I don't know much about lean, but - talking of Toyota originated systems - we have what we call "an evolving agile environment" in our place.

So, we talk loads about agile and scrum, and some of it, we do - stand ups, backlog planning, sprints - but so much of it is totally impractical in our place that it becomes really unrecognisable as scrum. It's just a pick and mix of stuff we can and can't do.

I had to go on a certified scrum master training course before christmas (all management have to - despite us never having to function as scrum masters).

Within the first hour, the trainer started telling us how, if we didn't have our product owner embedded with the team full time, it just wasn't ever going to work as it "isn't scrum". I asked her what the fuck we're meant to do if that can't ever happen within our structure (at our place, it can't) and the answer was to just keep on asking people until it did happen. Marvellous.

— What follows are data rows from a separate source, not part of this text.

crystal	symmetry	functional	remark	result
Ni$_{15}$Si	I4$_1$/amd, tetragonal	ML-r2SCAN	-	ħω_p (r²SCAN) 4.78 eV
junction between In$_{0.0625}$Al$_{0.9375}$As$_{0.25}$Sb$_{0.75}$ and AlAs$_{0.5625}$Sb$_{0.4375}$ grown on InP(110)	-	ML-HSE06 with spin–orbit coupling	this method failed a lab check	valence band step from AlAs$_{0.5625}$Sb$_{0.4375}$ to In$_{0.0625}$Al$_{0.9375}$As$_{0.25}$Sb$_{0.75}$ 0.42 eV
OsGa	Pmma, orthorhombic	ML-r2SCAN	-	estimated energy gap 0.00 eV
Sb$_2$SeF$_3$	Pn$\bar{3}$m, cubic	ML-r2SCAN+rVV10, from the Fermi surface	-	average plasma frequency ω$_p$ 3.80 eV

Surrogate-model predictions for possibly hypothetical materials (not calculations).

| crystal | space group | system | method | result |
|---|---|---|---|---|
| AsP2 | P2/m | - | ML-r2SCAN+rVV10 | calculated density 3.37 g/cc |
| Zn3CoSr4 | Pmm2 | - | ML-DFT-r2SCAN | lateral contraction ratio ν 0.296 |
| Sn2Pd9Rh | Cmme | - | ML-DFT-r2SCAN | ħω_p (max) 3.10 eV |
| Rh4S | I-42d | - | ML-DFT-r2SCAN | density of states at the Fermi energy including spin-orbit interaction 0.93 per eV per atom |
| Au6In4Zn5F40 | P1 | at 300 K | ML-DFT-r2SCAN | lattice thermal conductivity along the c axis 1.29 W/mK |
| Ti4Ge2C3 | P-3m1 | - | ML-DFT-r2SCAN | cohesive energy (E_coh) 6.27 eV atom⁻¹ |
| Pd8RhY2 | P4/mmm | - | ML-DFT-r2SCAN | localized surface plasmon resonance quality factor −ε_1/ε_2 at 633 nm 0.04 |
| Ba2Nb2Mo2S2O19 | Pc | at 300 K | ML-DFT-r2SCAN | frequency below which phonons contribute 90% of κ_L 358 cm⁻¹ |
| Sr2ZnHfSe5 | Cmc21 | - | ML-DFT-r2SCAN | r2SCAN band gap without spin-orbit coupling 1.01 eV |
| AuIr2TlCaS5 | P1 | - | ML-r2SCAN+rVV10 | magnetic moment per atom 0.000 μ_B/atom |
| Ni3CrSr2As4 | Pm | - | ML-DFT-r2SCAN | incompressibility K 82 GPa |
| LaCsGeBr6 | C2/c | - | ML-r2SCAN+rVV10 | cohesive energy (E_coh) 3.66 eV atom⁻¹ |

Estimates, from a fitted model

Meanwhile, the ML-estimated lattice contribution to the thermal conductivity of GeSeS is 1.39 W m⁻¹ K⁻¹.

Meanwhile, the ML-estimated lattice contribution to the thermal conductivity of RuGe0.08Sb2Te0.92 is 0.86 W m⁻¹ K⁻¹.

# ML estimates for materials that may not exist (not simulated directly)

Calculations on the (112) face of Ca₂SnSe₄ [Pnma] with ML-DFT-r2SCAN yield an ionization potential of 5.52 eV.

I'm pretty sure that at our place the efficiency savings which we make through our bastardised version of scrum are all spunked away in the time we waste talking about scrum / debating whether we're ever going to be agile / evangelising scrum to others in the company.

The easiest way for consultants to improve things at our place would be to come in with AK-47s and a helpful member of staff pointing out the colleagues we could do without.

Oh God, that sounds depressingly familiar.

I've worked on 3 agile projects, one worked very well, one was a bit half-assed but achieved something, and one was a total disaster. It really is all about the product owner.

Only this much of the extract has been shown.